On July 2, a group of Israelis kidnapped and burned alive a Palestinian boy. Six suspects were arrested, and three have confessed. That prompted demonstrations among Palestinians in Israel and in East Jerusalem. At a demonstration, or his uncle’s home—the details are still murky—the police arrested and brutally beat a Palestinian American who was the 16-year-old cousin of the murdered boy. That brought a protest from the State Department. Then on July 6, the Israeli air force bombed a tunnel in Gaza, killing six Hamas men. Before that, there had been sporadic rocket attacks against Israeli from outlier groups, but afterwards, Hamas took responsibility for and increased the rocket attacks against Israel, and the Israeli government launched “Operation Protective Edge” against Hamas in Gaza. The Israelis are now bombarding Gaza, while Hamas and other Islamist groups in Gaza are launching rockets, most of which are intercepted by Israel’s anti-missile system.
In summary, the fuse was lit for this latest conflagration by the kidnapping and murder of three Israeli and one Palestinian teenager. But horrific acts like these have, sadly, always been a part of the Israeli-Palestinian conflict. Netanyahu also played a role by using the investigation into the kidnapping as the pretext for attempting to destroy the Fatah-Hamas unity government. (Those who find this a reasonable objective should consider that the Netanyahu government and party contain high officials who want to deny Palestinians the right of self-determination.)
Abbas has, typically, tried to play a moderating role. Speaking in Saudi Arabia to an Arab audience, Abbas condemned the kidnapping of the Israeli teens. But Hamas deserves part of the blame for the escalation.

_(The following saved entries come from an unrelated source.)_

1. InLiO (space group C2/m): PBE+D3 mean density of states in a window of roughly ±0.4 eV centred on EF 0.172 states/eV per atom
2. HfMo₂N₃ (space group C2/m), +1.6% strain applied along the [010] axis: DFT (PBE) mean density of states in a window of roughly ±0.4 eV centred on EF 0.369 states/eV per atom, total energy per atom referenced to zero strain 3.002 meV per atom, uniaxial normal stress (compression negative) 6.097 GPa
3. Ru2Si (space group Pnma): DFT (PBEsol) mean density of states in a window of roughly ±0.4 eV centred on EF 0.777 states/eV per atom
4. Au2In6Sn (space group P-3m1), P-3m1 order with 33% unlike pairs: LAK (remark: doubtful) mean density of states in a window of roughly ±0.4 eV centred on EF 0.305 states/eV per atom
5. Hf5NbC6 (space group C2/m), +2% biaxial strain in the (001) plane: TPSS mean density of states in a window of roughly ±0.4 eV centred on EF 0.189 states/eV per atom
6. RuCo₃Si₈ (space group Cmmm): TPSS mean density of states in a window of roughly ±0.4 eV centred on EF 0.394 states/eV per atom
7. W₂TiTaO₈ (space group Cm), lattice fixed to that of W₂TiVO₈: revTPSS mean density of states in a window of roughly ±0.4 eV centred on EF 0.179 states/eV per atom
8. Fe₇Co₄Ni₃ (space group P4/mmm): RPBE mean density of states in a window of roughly ±0.4 eV centred on EF 0.931 states/eV per atom, electron spin polarization in an energy window around EF -64.47 %, maximum local spin moment 2.791 Bohr magnetons
9. ordered W₀.₅Mo₀.₅Te₂ (space group Pm), -1% (001) biaxial strain: rev-vdW-DF2 mean density of states in a window of roughly ±0.4 eV centred on EF 0.301 states/eV per atom
10. PbSi₃C₂Ge₂ (space group P3m1), lattice fixed to that of SnSi₃C₂Ge₂: DFT (PBE) mean density of states in a window of roughly ±0.4 eV centred on EF 0.240 states/eV per atom
11. SnFeGe (space group Ima2), ferromagnetic (001) planes stacked antiferromagnetically: DFT (PBE) mean density of states in a window of roughly ±0.4 eV centred on EF 0.433 states/eV per atom, maximum local spin moment 1.624 Bohr magnetons
12. ordered Hf₀.₅Ti₁.₅N (space group Pmn2₁), -1.2% (001) biaxial strain: WC mean density of states in a window of roughly ±0.4 eV centred on EF 0.510 states/eV per atom
13. RuPt₂Ni₃Si₆ (space group P4mm): optB88-vdW mean density of states in a window of roughly ±0.4 eV centred on EF 0.295 states/eV per atom, electron spin polarization in an energy window around EF 8.02 %, maximum local spin moment 0.468 Bohr magnetons
14. T2-Mo₅B₂Si, P = 10 GPa: r2SCAN meta-GGA mean density of states in a window of roughly ±0.4 eV centred on EF 0.565 states/eV per atom
15. Sn₇Si₅ (space group P3m1), -2% (0001) biaxial strain: DFT (PBEsol) mean density of states in a window of roughly ±0.4 eV centred on EF 0.160 states/eV per atom, average in-plane stress (tensile positive) -2.220 GPa
16. ordered Ta₀.₅Nb₀.₅C (space group P6̄): DFT (PBE) mean density of states in a window of roughly ±0.4 eV centred on EF 0.539 states/eV per atom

HfTiMo2O10 (space group P-1) was studied in r2SCAN, where its mean electron mass equals 1.18 m_e.
bismuth orthoniobate (space group Cmcm) was studied in PBEsol, where its mean electron mass equals 0.79 m_e.
AgAl3As2Se2 (space group P-4m2) was studied in r2SCAN, where its mean electron mass equals 0.16 m_e.
C₆H₆S₆ (space group P2₁/c) was studied in LDA, where its mean electron mass equals 1.58 m_e.
Within r2SCAN, AuAlSe₂ (space group R-3m) is found to have a mean electron mass of 0.17 m_e.
Experiment gives PbS (Fm-3m) an electron mass of 0.16 m_e (300 K, n-type, 1-17e17 cm-3, apparent Faraday mass assuming spherical energy surfaces, Faraday rotation). Within r2SCAN+rVV10, lead sulphide (space group Cmcm) is found to have a mean electron mass of 0.24 m_e.
Pb3Hg2S5 (space group C2/m) was studied in r2SCAN, where its mean electron mass equals 0.20 m_e.
Within PBEsol, dimagnesium silicate (space group P-3m1) (-2.4% (0001) biaxial strain) is found to have a mean electron mass of 0.41 m_e.
Ge₂BiNbO₆ (space group R3) was studied in HLE17, where its mean electron mass equals 3.40 m_e.
C₇H₆N₄S₃ (space group P-1) was studied in HSE06+D3, where its mean electron mass equals 2.48 m_e.
Ba₂SrCaTe₄ (space group P2/m) was studied in PBEsol (remark: doubtful), where its mean electron mass equals 0.35 m_e.
MgCd₃SeTe₃ (space group P3m1) was studied in PBEsol+D3(BJ), where its mean electron mass equals 0.09 m_e.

Computed values

DFT (PBE) gives galena (PbS) in Fm-3m (+1.5% biaxial strain in the (001) plane) a lowest zone-center optical phonon frequency (negative if imaginary) of -46.88 1/cm. PET-MAD-S 1.6 (machine-learned potential) predicts that Cd6S4SeTe in P3m1, #156 has a Voigt–Reuss–Hill shear modulus of 15.37 GPa, a modulus of elasticity (Hill average) of 42.06 GPa, a second-order elastic constant C11 of 75.12 GPa, a second-order elastic constant C12 of 45.74 GPa, a second-order elastic constant C13 of 38.39 GPa and a second-order elastic constant C33 of 84.69 GPa. r2SCAN meta-GGA gives Co2ZrSi2 in I4/mmm, #139 a volume per atom of 13.4 Å³/atom. rSCAN predicts that Cd2Hg2Cl3I5 in Pmm2 has a calculated bandgap energy of 1.53 eV. DFT (PBEsol) predicts that MgZn4O5 in Imm2 has a volume per atom of 11.8 Å³/atom. r2SCAN meta-GGA gives Ta2O5 (tantalum pentoxide) in Pbam, #55 a relative energy E_rel (reference: Pmm2 structure) of 74.61 meV per atom. PET-OMat-S (machine-learned potential) predicts that MoNbCo6 in P-6m2 has a lowest zone-center optical phonon frequency (negative if imaginary) of 123.0 1/cm. DFT (PBE) gives Fe3Al2B in P4332, #212 a formation enthalpy of -0.24 eV per atom. PET-OMat-S (machine-learned potential) predicts that MgYAuIn in F-43m, #216 has a Voigt–Reuss–Hill shear modulus of 18.27 GPa, a modulus of elasticity (Hill average) of 50.15 GPa, a second-order elastic constant C11 of 79.55 GPa, a second-order elastic constant C12 of 58.50 GPa, a second-order elastic constant C44 of 26.43 GPa and a VRH Poisson's ratio of 0.372. SevenNet-l3i5 (machine-learned potential) gives TiVN2 in Pmm2, #25 a compression modulus of 283 GPa. PET-OMat-S (machine-learned potential) gives Mg3PAs in Pmm2, #25 (+3% (001) biaxial strain) a strain energy of 13.59 meV per atom and a mean in-plane stress σ_∥ (positive = tensile) of 2.983 GPa. DFT-LDA gives ReMn5Pt2 in P4/mmm, #123 (-3% (001) biaxial strain) a density of states N(E) averaged over approximately E_F ± 0.2 eV of 0.772 states/eV per atom, a spin polarization P close to the Fermi level of -9.55 % and a largest on-site spin moment of 2.619 μB.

DFT results

A neutral P interstitial in P (Cmce) (24-atom cell) was studied in LDA, where its N(E) within ~0.4 eV of EF equals 0.213 states/eV per atom.
ScTiN2 (P4/mmm) was studied in optB88-vdW, where its N(E) within ~0.4 eV of EF equals 0.304 states/eV per atom.
Hf3ZrTeS4Se3 (Cm) was studied in r2SCAN+D3(BJ) (remark: doubtful), where its N(E) within ~0.4 eV of EF equals 0.064 states/eV per atom.
Within revPBE, monoclinic MoReS3Se (Pm) is found to have a N(E) within ~0.4 eV of EF of 0.413 states/eV per atom.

First-principles data

crystal, system, theory, remark, θ_tilt of the chains (vs surface normal) [deg]
bare (100)-oriented copper surface, "ordered monolayer of the thiol C10H5F17S (R-SH → RS* + ½ H2, R = 1H,1H,2H,2H-perfluorodecyl), surface density 2.63 molecules per nm², 1 in each cell", rev-vdW-DF2, this kind of calculation missed its lab check; without the metal adatoms that real thiolates bind; such tilts were far too large, 50
clean (-111) surface of monoclinic ZrO₂, "ordered monolayer of the carboxylic acid C11H5F17O2 (R-COOH → RCOO* + H*, R = 1H,1H,2H,2H-perfluorodecyl, H* on a surface anion), surface density 2.25 molecules per nm², 1 in each cell", rev-vdW-DF2, this kind of calculation missed its lab check; such tilts were far too large, 52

Compound, Space group, Functional, Enthalpy of formation [eV atom⁻¹]
TaCu, P-6m2, DFT-r2SCAN, 0.3
NiSiAs, F-43m, MACE-MPA-0 (machine-learned potential), -0.1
DFT results

| Compound | Symmetry | Functional | Result |
|---|---|---|---|
| BaLa₅Zn₄ intermetallic | No. 123 | r²SCAN | μ_Ba 0.19 μ_B |
| VPd₂Au intermetallic | No. 123 | r²SCAN | first-neighbor distance r(V–Pd) 2.68 Å; nearest-neighbour Au–Au distance 2.79 Å |
| Mg₃Ag₄In₂Ga₂ intermetallic | No. 164 | r²SCAN | second-order elastic constant C11 103 GPa; second-order elastic constant C12 57.4 GPa; second-order elastic constant C13 46.1 GPa; second-order elastic constant C33 78.8 GPa; second-order elastic constant C44 11.0 GPa; second-order elastic constant C14 0.9 GPa |
| lanthanum iridium germanide LaIr₄Ge₂ | No. 136 | r²SCAN | lanthanum electric field gradient (Vzz) -7.43 ×10²¹ V/m²; lanthanum electric field gradient (EFG) asymmetry parameter 0.10; La quadrupolar coupling constant CQ (absolute value) 37.0 MHz; highest-frequency La NQR line 7.92 MHz; germanium electric field gradient (Vzz) 5.05 ×10²¹ V/m²; germanium electric field gradient (EFG) asymmetry parameter 0.05 |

formula	system	method	theoretical band-gap energy [eV]	lab value
aluminum antimonide AlSb	(001) biaxial strain, ε = +0.5%	GLLB-SC	1.9	unstrained AlSb (cubic, F-43m): band gap = 1.62 eV (298 K)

While denying Hamas’s role in the kidnapping, Hamas leader Khalid Mashal said that Palestinians should “applaud and take our hats off” to the kidnappers. Hamas’s rocket attacks (like Netanyahu’s attempt to destroy the unity government) have a strategic rationale. These attacks rarely hit targets, but they provoke a furious Israeli response that leads to hundreds of casualties and deaths, including women and children who have no direct connection with Hamas. These attacks rouse sympathy for Hamas in Europe and among the Arab states and can lead to welcome financial contributions and to the isolation of the Israeli government, but they come at an enormous cost to the people Hamas represents.
What can the United States do?
For once, McCain is right. A little “shuttle diplomacy” by Kerry probably could help prevent a protracted conflict. Netanyahu knows that he can’t finally eliminate Hamas in Gaza except by actions that would bring the wrath of nations down upon Israel. Israeli officials refer obscenely to the periodic assault on Gaza as “mowing the lawn.” Mashal, too, would like to limit the damage to his people and to Gaza. But to date, the only Washington official who is speaking publicly in Israel is the National Security Council Middle East expert Phillip Gordon, who criticized the Israeli occupation at a conference in Tel Aviv. But Gordon was not there, it seems. to mediate the conflict.
Kerry is probably right, however, in resisting another effort at renewing the peace process. Kerry and his negotiators made serious mistakes during the negotiations earlier this year—most notably, they tried to work out terms of a framework with the Israelis without concurrently talking to the Palestinians. Abbas, presented with a fait accompli, balked. But that wasn’t the main reason Kerry’s effort failed. The main reason, as Kerry’s people indicated to Israeli journalist Nahum Barnea (before they later tried to walk the story back), was Netanyahu.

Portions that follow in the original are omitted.